Love never ends. But as for prophecies, they will come to an end; as for tongues, they will cease; as for knowledge, it will come to an end. For we know only in part, and we prophesy only in part; but when the complete comes, the partial will come to an end. When I was a child, I spoke like a child, I thought like a child, I reasoned like a child; when I became an adult, I put an end to childish ways. For now we see in a mirror, dimly, but then we will see face to face. Now I know only in part; then I will know fully, even as I have been fully known. And now faith, hope, and love abide, these three; and the greatest of these is love.

So, by the grace of God, we know that love is not defined by what we feel, but what we do. You may have heard parents say about their children, "I love him, but I don't really like him." In fact, you might say the greatest love is that we show the people we don't like. It's easy to do things for someone you like. Why wouldn't you do something for them? They're your friends. You like them. Maybe you actually know you like them by the fact that you willingly do things for them. When you start getting fed up with doing things for them, you start to notice you don't like them as much. They're too demanding. They're inconsiderate. They don't do anything back for you. You don't like them very much after all.

Doing something for someone you don't like is much harder. If my neighbour needs his car boosted, I'll boost his car. But if it's the neighbour who's always trying to cause me trouble, then I don't want to boost her car. I don't like her. Plus she's trying to do me harm, so why would I help her? But that's exactly whose car I should be boosting. That's the one that the Lord cares about. The Lord knows I'll boost a hundred cars if I have to. What he wants to see is whether I'll boost the car of the person who's trying to do me harm. Because that is love.

Now I might do it because I seek the Lord. Because I know the Lord wants me to do it. If I do it for the Lord, can I still say I am showing my neighbour love by boosting her car? Well, maybe not. But then again, didn't the Lord tell us, "Truly I tell you, just as you did it to one of the least of these my brothers, you did it to me." (Matthew 25:40) So does it really matter, whether I do it for the Lord, or because I genuinely like my neighbour as a person?

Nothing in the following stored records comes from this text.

## amorphous HfO2 with 6.7 OH per nm², reaction O-H* + Hf(OtBu)4 → O-Hf(OtBu)3* + tBuOH (Hf(OtBu)4 = tetrakis(tert-butoxo)hafnium) at a full inhibitor layer of acetylacetone (enol) (bound by Hacac + OH* → C5H7O2* + H2O; 3.3 per nm²), less one molecule per cell,, 1.19 nm² cell, gas at 10 Pa
transition-state theory on rev-vdW-DF2//r2SCAN+rVV10 results
remark: not checked against measurements; a surface atom is drawn up, over an unknown barrier; an unconfirmed saddle; crowded by its periodic images; one patch of a glass that a learned potential made; with estimated vibrations
log10 of the net rate per site in s⁻¹, ignoring competing reactions (150 °C): -22.5
log10 of the net rate per site in s⁻¹, ignoring competing reactions (250 °C): -19.8
log10 of the net rate per site in s⁻¹, ignoring competing reactions (350 °C): -17.9

## non-crystalline In–Ga–Zn oxide with [In]:[Ga]:[Zn] = 5:1:3, In atom (bonded to 6 O; 3.85 Å from the defect) at interstitial H (charge -1; as H on metal; nearest metals Zn at 1.7 Å, In at 1.8 Å, Zn at 2.6 Å, Zn at 3.1 Å and Ga at 3.2 Å)
HSE06 on r2SCAN geometries results
remark: such values missed their lab check, which had only other elements; a learned potential made the glass; usually not the lowest form at this charge
quadrupole coupling C_Q of ¹¹⁵In: 161 MHz

## gaseous AlH3(thf), name: trihydrido(tetrahydrofuran)aluminium
ωB97M-V//ωB97X-D3(BJ) results
remark: the ion is at best metastable
Al 3p share of the extra electron's orbital in the fragmented anion: 81 %
Al 3s share of the extra electron's orbital in the fragmented anion: 10 %
H 1s share of the extra electron's orbital in the fragmented anion: 6 %
root-mean-square radius of the extra electron's orbital in the fragmented anion: 2.2 Å

## alpha-GeTe (R3m), K substituting for Ge
r2SCAN+rVV10 with HSE06 band edges + a hydrogenic model with r2SCAN's band mass results
remark: spin-orbit coupling matters here, and is left out; this method missed its lab check
transition level above valence band (0/-1): 0.00 eV
transition level below conduction band (0/-1): 0.72 eV

## bare amorphous InGaZnO4, C atom (in C5H5Mg; bonded to H and 2 C) of reacted MgCp2 (split into C5H5Mg (on O and Zn) and C5H5 (on In)), coverage 0.86 per nm²
PBEsol ΔSCF on r2SCAN+rVV10 geometries results
remark: not checked against measurements; one small patch, and a learned potential made the glass; other products may be lower
core-level C 1s binding-energy shift (relative to C bonded to H, 2 C and Mg in gaseous MgCp2): -0.19 eV

## (112̄0) surface of α-AlF₃, reaction Al* + 3 F* + 3 CH4(g) → Al vacancy + Al(CH3)3(g) + 3 HF(g) at a top Al atom (originally bonded to 5 F), surface area of 1.39 nm² per cell
rev-vdW-DF2//r2SCAN+rVV10 results
remark: r2SCAN+rVV10 missed its lab check on which materials etch
overall reaction energy per atom removed: 9.25 eV

## Ruddlesden-Popper-type Ca₃Zr₂O₇, stress-free, space group Cmc21, the ideal Ruddlesden-Popper cell's axes a ≤ b, single domain at 0 K and fixed strain
r2SCAN+rVV10 with PBEsol's Born charges and ε∞ results
remark: not checked against measurements
static permittivity along a: 25.2
static permittivity along b: 25.2
static permittivity along c: 20.6

## α-cristobalite SiO2(101) with 4.9 single silanols per nm², etch step (*O)HfF3 + HF(g) + H2O(g) → *OH + HfF4(g) + H2O(g) (HF breaking the last Hf-O back bond, with H2O as the proton's relay; once the site has reacted with 2 HF; Hf in place of the reacting Si atom; the site also has a dative bond to *OH), 1.63 nm² cell
HSE06-D3(BJ)//r2SCAN+rVV10 results
remark: r2SCAN+rVV10 missed its lab check on barriers; a barrierless path may exist; a higher saddle may lie on the way; the reference surface relaxed to a lower form; the saddle covers only a later part of the step; the saddle covers only part of the step
reverse barrier (from an intermediate): 0.50 eV

## Si₀.₅Ge₀.₅(100)-(2×1):H (1 H per dimer atom), reaction Si-H* + Si2H6 → Si-SiH2(SiH3)* + H2, A = 1.22 nm² per cell
rev-vdW-DF2//r2SCAN+rVV10 results
remark: r2SCAN+rVV10 missed its lab check on barriers; one random arrangement of the alloy; other bonds change too
activation barrier (from the adsorbed state): 1.98 eV
transition-state energy (relative to the separated reactants): 1.63 eV

## monoclinic Ga₂O₃, C interstitial, M_tot = 0 μ_B at q = 0, M_tot = 1 μ_B at q = -1, metastable state at q = 0
HISS results
remark: a lower electronic state was found; one vibration describes it poorly; the host also self-traps holes; such values missed their lab check
emission width at 0 K (hole capture at charge -1): 0.55 eV

## O-precovered Ru(0001) (0.25 ML, hcp sites, 2×2), surface Ru atom (bonded to H and 9 Ru, and to C of the adsorbate; 1.2 Å below the adsorbate-free surface's top heavy atom) beside intact adsorbed CH2, surface coverage 0.99 nm⁻²
r2SCAN on r2SCAN+rVV10 geometries results
Bader charge of Ru (ground state): 0.11 e
Bader charge of Ru (with the core hole, counting its charge): -0.20 e

## HI_ads + O_ads -> OH_ads + I_ads on CoAl(110) (mixed Al/Co-terminated)
optB88-vdW//rev-vdW-DF2 results
remark: not checked against measurements
reaction energy (each species adsorbed separately): -1.51 eV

Remember the greatest commandment:

"The first (commandment) is, 'Hear, O Israel: the Lord our God, the Lord is one; you shall love the Lord your God with all your heart, and with all your soul, and with all your mind, and with all your strength.' The second is this, 'You shall love your neighbour as yourself.' These is no other commandment greater than these." (Mark 12:29-31)

So if you don't like your neighbour, serve them as you would serve Jesus Christ himself, with all your heart, with all your mind, with all your strength, for the love you bear the Lord, or at least for the love the Lord bears you.

And if you can't serve your neighbour even for the love of God, well, then thank God Almighty that even so you are saved, by grace, through faith.

Praise be to God, the Compassionate, the Merciful.